> _DESCRIPTION OF THE TASK_: All of the data below must be repeated exactly.
*** DATASET SECTION ***
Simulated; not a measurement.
{"formula": "Ti5CuSn3", "space_group": "P6_3/mcm", "property": "magnetic ground state among collinear orders", "method": {"name": "r²SCAN", "program": "dft", "known_error": "On metals with no moment on V to Ni or in an f shell in our tests, it told rightly whether a magnet has a net moment or is an antiferromagnet in 4 of 7, gave moments to 7 of 18 that have no magnetic order, and made weak magnets' moments several times too large. Its competing phases and elements may have used any of our builds. Put on one zero, their energies agreed within 0.13 meV per atom in nine of ten, but about one magnetic run in fifty ended in another state."}, "notes": ["The moments are spins alone, and a site's is that within a sphere whose radius is about 0.4 of its atom's shortest bond.", "A label such as Ti1 counts that element's sites, in the structure's order.", "The values with spin–orbit coupling rest on a further run, with no atom moved and the spins started along c. All the others leave it out.", "r²SCAN can give a metal moments that are too large, or that the real one lacks, and can choose the wrong order."], "caution": "Some of these results are doubtful; see the notes after them.", "structure": {"cell": {"a": 8.164, "c": 5.563}, "sites": [["Ti", "4d", "1/3", "2/3", 0], ["Ti", "6g", 0.2671, 0, 0.25], ["Cu", "2b", 0, 0, 0], ["Sn", "6g", 0.6168, 0, 0.25]], "relaxed_in": "r²SCAN", "starting_structure": "a calculated one from the Materials Project"}, "values": {"magnetic_order": "ferromagnetic", "kind_of_order_is_decided_in_this_method": true, "net_moment_μB_per_formula_unit": 2.38, "magnetisation_T": 0.17, "site_moments_μB": {"Ti1": 0.65, "Ti2": 0.18}, "spin_polarisation_at_fermi_level_percent": -9, "with_spin_orbit": {"sizes_of_spin_moments_μB": {"Ti": {"from": 0.18, "to": 0.65}}, "net_spin_moment_μB_per_formula_unit": 2.39}, "without_it_on_the_same_k_points": {"sizes_of_spin_moments_μB": {"Ti": {"from": 0.18, "to": 0.65}}, "net_spin_moment_μB_per_formula_unit": 2.39}, "list_of_orders": [{"order": "parallel spins", "energy_meV_per_magnetic_atom": 0}, {"order": "spins opposed in half of the Ti1–Ti1 pairs at 2.78 Å, 3/4 of the Ti1–Ti2 pairs at 3.33 Å and 1/3 of the Ti1–Ti1 pairs at 4.71 Å (0.2 to 0.5 μB on only 4/5 of the Ti)", "energy_meV_per_magnetic_atom": 10.9}, {"order": "parallel spins (0.2 to 0.5 μB on only 4/5 of the Ti)", "energy_meV_per_magnetic_atom": 11.6}, {"order": "spins opposed in none of the Ti1–Ti1 pairs at 2.78 Å, 3/4 of the Ti1–Ti2 pairs at 3.33 Å and 1/3 of the Ti1–Ti1 pairs at 4.71 Å (0.2 to 0.7 μB on only 4/5 of the Ti)", "energy_meV_per_magnetic_atom": 17.4}]}, "ground_state": {"method": "r²SCAN", "program": "dft", "energy_above_hull_meV_per_atom": 0}, "notes_on_the_results": {"notes": ["By their coarse meshes of k-points, the list's energies can be several meV off.", "The polarisation is averaged over about 0.1 eV, and is negative since it favours the minority spin.", "This is the lowest state found from 13 collinear starts. The list's distances and energies, per magnetic atom, are from rougher runs with fewer k-points, on the structure relaxed from parallel spins. An order that turns over less often, as with two layers up and two down, or unevenly, as with one spin in four, lies closer to parallel spins, at +6.8 meV per magnetic atom with the full k-points, but isn't counted as the best other state. At least one more order whose period is longer than the shortest in its direction lies closer too, and isn't counted either. The list leaves out further states, from +12.0 up. The atoms that count as magnetic here are 2/5 of the Ti."]}}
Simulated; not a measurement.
{"formula": "Gd2MgPtO6", "space_group": "P2_1/c", "property": "magnetic ground state among collinear orders", "method": {"name": "r²SCAN", "program": "dft", "known_error": "On compounds whose moments are Gd's in our tests, it told rightly whether a magnet has a net moment or is an antiferromagnet in 74 of 88, and gave a net moment to 14 of the 68 antiferromagnets. Its competing phases and elements may have used any of our builds. Put on one zero, their energies agreed within 0.13 meV per atom in nine of ten, but about one magnetic run in fifty ended in another state."}, "notes": ["The moments are spins alone, and a site's is that within a sphere whose radius is about 0.4 of its atom's shortest bond.", "The values with spin–orbit coupling rest on a further run, with no atom moved and the spins started along c. All the others leave it out.", "The gap in r²SCAN is typically 20 to 30% too narrow, by our tests."], "caution": "Some of these results are doubtful; see the notes after them.", "structure": {"cell": {"a": 5.364, "b": 5.691, "c": 9.364, "beta": 124.59}, "sites": [["Gd", "4e", 0.2689, 0.0691, 0.7494], ["Mg", "2a", 0, 0, 0], ["Pt", "2d", 0.5, 0, 0.5], ["O", "4e", 0.141, 0.0392, 0.2521], ["O", "4e", 0.249, 0.6956, 0.0553], ["O", "4e", 0.3684, 0.1997, 0.0565]], "relaxed_in": "r²SCAN", "starting_structure": "a calculated one from the Materials Project"}, "values": {"magnetic_order": "antiferromagnetic", "kind_of_order_is_decided_in_this_method": true, "net_moment_μB_per_formula_unit": 0.0, "site_moments_μB": {"Gd": [6.85, -6.85]}, "with_spin_orbit": {"sizes_of_spin_moments_μB": {"Gd": 6.82}}, "without_it_on_the_same_k_points": {"sizes_of_spin_moments_μB": {"Gd": 6.85}}, "list_of_orders": [{"order": "the ground state's order (spins opposed in all of the Gd–Gd pairs at 3.77 Å, all at 3.93 Å, all at 3.95 Å, none at 5.11 Å and none at 5.14 Å)", "energy_meV_per_magnetic_atom": -1.4}, {"order": "spins opposed in all of the Gd–Gd pairs at 3.77 Å, none at 3.93 Å, none at 3.95 Å, all at 5.11 Å and all at 5.14 Å", "energy_meV_per_magnetic_atom": -0.9}, {"order": "spins opposed in half of the Gd–Gd pairs at 3.77 Å, all at 3.93 Å, all at 3.95 Å, half at 5.11 Å and half at 5.14 Å", "energy_meV_per_magnetic_atom": -0.9}, {"order": "spins opposed in all of the Gd–Gd pairs at 3.77 Å, all at 3.93 Å, none at 3.95 Å, all at 5.11 Å and none at 5.14 Å", "energy_meV_per_magnetic_atom": -0.9}, {"order": "parallel spins", "energy_meV_per_magnetic_atom": 0}]}, "ground_state": {"method": "r²SCAN", "program": "dft", "energy_above_hull_meV_per_atom": 0}, "notes_on_the_results": {"notes": ["By their coarse meshes of k-points, the list's energies can be several meV off.", "Spins are opposed in all of the Gd–Gd pairs at 3.77 Å and in all at 3.93 Å. The spins form alternating (100) layers, 2.0 to 2.4 Å apart. The pairs that O bridges at over 140° are Gd–O–Gd at 5.11 Å (155°) and 5.14 Å (156°), all parallel.", "This is the lowest state found from 14 collinear starts. The list's distances and energies, per Gd, are from rougher runs with fewer k-points, on the structure relaxed from parallel spins. With the full k-points, and relaxed only where that promised a gain, this state lies 1.4 meV per Gd below parallel spins. Relaxing this order promised next to no gain, so its structure is the one to which the parallel start relaxed. The list leaves out further states, from −0.9 up."]}}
*** End of DATASET SECTION ***
> _ANSWER_:
Simulated; not a measurement.
{"formula": "Ti5CuSn3", "space_group": "P6_3/mcm", "property": "magnetic ground state among collinear orders", "method": {"name": "r²SCAN", "program": "dft", "known_error": "On metals with no moment on V to Ni or in an f shell in our tests, it told rightly whether a magnet has a net moment or is an antiferromagnet in 4 of 7, gave moments to 7 of 18 that have no magnetic order, and made weak magnets' moments several times too large. Its competing phases and elements may have used any of our builds. Put on one zero, their energies agreed within 0.13 meV per atom in nine of ten, but about one magnetic run in fifty ended in another state."}, "notes": ["The moments are spins alone, and a site's is that within a sphere whose radius is about 0.4 of its atom's shortest bond.", "A label such as Ti1 counts that element's sites, in the structure's order.", "The values with spin–orbit coupling rest on a further run, with no atom moved and the spins started along c. All the others leave it out.", "r²SCAN can give a metal moments that are too large, or that the real one lacks, and can choose the wrong order."], "caution": "Some of these results are doubtful; see the notes after them.", "structure": {"cell": {"a": 8.164, "c": 5.563}, "sites": [["Ti", "4d", "1/3", "2/3", 0], ["Ti", "6g", 0.2671, 0, 0.25], ["Cu", "2b", 0, 0, 0], ["Sn", "6g", 0.6168, 0, 0.25]], "relaxed_in": "r²SCAN", "starting_structure": "a calculated one from the Materials Project"}, "values": {"magnetic_order": "ferromagnetic", "kind_of_order_is_decided_in_this_method": true, "net_moment_μB_per_formula_unit": 2.38, "magnetisation_T": 0.17, "site_moments_μB": {"Ti1": 0.65, "Ti2": 0.18}, "spin_polarisation_at_fermi_level_percent": -9, "with_spin_orbit": {"sizes_of_spin_moments_μB": {"Ti": {"from": 0.18, "to": 0.65}}, "net_spin_moment_μB_per_formula_unit": 2.39}, "without_it_on_the_same_k_points": {"sizes_of_spin_moments_μB": {"Ti": {"from": 0.18, "to": 0.65}}, "net_spin_moment_μB_per_formula_unit": 2.39}, "list_of_orders": [{"order": "parallel spins", "energy_meV_per_magnetic_atom": 0}, {"order": "spins opposed in half of the Ti1–Ti1 pairs at 2.78 Å, 3/4 of the Ti1–Ti2 pairs at 3.33 Å and 1/3 of the Ti1–Ti1 pairs at 4.71 Å (0.2 to 0.5 μB on only 4/5 of the Ti)", "energy_meV_per_magnetic_atom": 10.9}, {"order": "parallel spins (0.2 to 0.5 μB on only 4/5 of the Ti)", "energy_meV_per_magnetic_atom": 11.6}, {"order": "spins opposed in none of the Ti1–Ti1 pairs at 2.78 Å, 3/4 of the Ti1–Ti2 pairs at 3.33 Å and 1/3 of the Ti1–Ti1 pairs at 4.71 Å (0.2 to 0.7 μB on only 4/5 of the Ti)", "energy_meV_per_magnetic_atom": 17.4}]}, "ground_state": {"method": "r²SCAN", "program": "dft", "energy_above_hull_meV_per_atom": 0}, "notes_on_the_results": {"notes": ["By their coarse meshes of k-points, the list's energies can be several meV off.", "The polarisation is averaged over about 0.1 eV, and is negative since it favours the minority spin.", "This is the lowest state found from 13 collinear starts. The list's distances and energies, per magnetic atom, are from rougher runs with fewer k-points, on the structure relaxed from parallel spins. An order that turns over less often, as with two layers up and two down, or unevenly, as with one spin in four, lies closer to parallel spins, at +6.8 meV per magnetic atom with the full k-points, but isn't counted as the best other state. At least one more order whose period is longer than the shortest in its direction lies closer too, and isn't counted either. The list leaves out further states, from +12.0 up. The atoms that count as magnetic here are 2/5 of the Ti."]}}
Simulated; not a measurement.
{"formula": "Gd2MgPtO6", "space_group": "P2_1/c", "property": "magnetic ground state among collinear orders", "method": {"name": "r²SCAN", "program": "dft", "known_error": "On compounds whose moments are Gd's in our tests, it told rightly whether a magnet has a net moment or is an antiferromagnet in 74 of 88, and gave a net moment to 14 of the 68 antiferromagnets. Its competing phases and elements may have used any of our builds. Put on one zero, their energies agreed within 0.13 meV per atom in nine of ten, but about one magnetic run in fifty ended in another state."}, "notes": ["The moments are spins alone, and a site's is that within a sphere whose radius is about 0.4 of its atom's shortest bond.", "The values with spin–orbit coupling rest on a further run, with no atom moved and the spins started along c. All the others leave it out.", "The gap in r²SCAN is typically 20 to 30% too narrow, by our tests."], "caution": "Some of these results are doubtful; see the notes after them.", "structure": {"cell": {"a": 5.364, "b": 5.691, "c": 9.364, "beta": 124.59}, "sites": [["Gd", "4e", 0.2689, 0.0691, 0.7494], ["Mg", "2a", 0, 0, 0], ["Pt", "2d", 0.5, 0, 0.5], ["O", "4e", 0.141, 0.0392, 0.2521], ["O", "4e", 0.249, 0.6956, 0.0553], ["O", "4e", 0.3684, 0.1997, 0.0565]], "relaxed_in": "r²SCAN", "starting_structure": "a calculated one from the Materials Project"}, "values": {"magnetic_order": "antiferromagnetic", "kind_of_order_is_decided_in_this_method": true, "net_moment_μB_per_formula_unit": 0.0, "site_moments_μB": {"Gd": [6.85, -6.85]}, "with_spin_orbit": {"sizes_of_spin_moments_μB": {"Gd": 6.82}}, "without_it_on_the_same_k_points": {"sizes_of_spin_moments_μB": {"Gd": 6.85}}, "list_of_orders": [{"order": "the ground state's order (spins opposed in all of the Gd–Gd pairs at 3.77 Å, all at 3.93 Å, all at 3.95 Å, none at 5.11 Å and none at 5.14 Å)", "energy_meV_per_magnetic_atom": -1.4}, {"order": "spins opposed in all of the Gd–Gd pairs at 3.77 Å, none at 3.93 Å, none at 3.95 Å, all at 5.11 Å and all at 5.14 Å", "energy_meV_per_magnetic_atom": -0.9}, {"order": "spins opposed in half of the Gd–Gd pairs at 3.77 Å, all at 3.93 Å, all at 3.95 Å, half at 5.11 Å and half at 5.14 Å", "energy_meV_per_magnetic_atom": -0.9}, {"order": "spins opposed in all of the Gd–Gd pairs at 3.77 Å, all at 3.93 Å, none at 3.95 Å, all at 5.11 Å and none at 5.14 Å", "energy_meV_per_magnetic_atom": -0.9}, {"order": "parallel spins", "energy_meV_per_magnetic_atom": 0}]}, "ground_state": {"method": "r²SCAN", "program": "dft", "energy_above_hull_meV_per_atom": 0}, "notes_on_the_results": {"notes": ["By their coarse meshes of k-points, the list's energies can be several meV off.", "Spins are opposed in all of the Gd–Gd pairs at 3.77 Å and in all at 3.93 Å. The spins form alternating (100) layers, 2.0 to 2.4 Å apart. The pairs that O bridges at over 140° are Gd–O–Gd at 5.11 Å (155°) and 5.14 Å (156°), all parallel.", "This is the lowest state found from 14 collinear starts. The list's distances and energies, per Gd, are from rougher runs with fewer k-points, on the structure relaxed from parallel spins. With the full k-points, and relaxed only where that promised a gain, this state lies 1.4 meV per Gd below parallel spins. Relaxing this order promised next to no gain, so its structure is the one to which the parallel start relaxed. The list leaves out further states, from −0.9 up."]}}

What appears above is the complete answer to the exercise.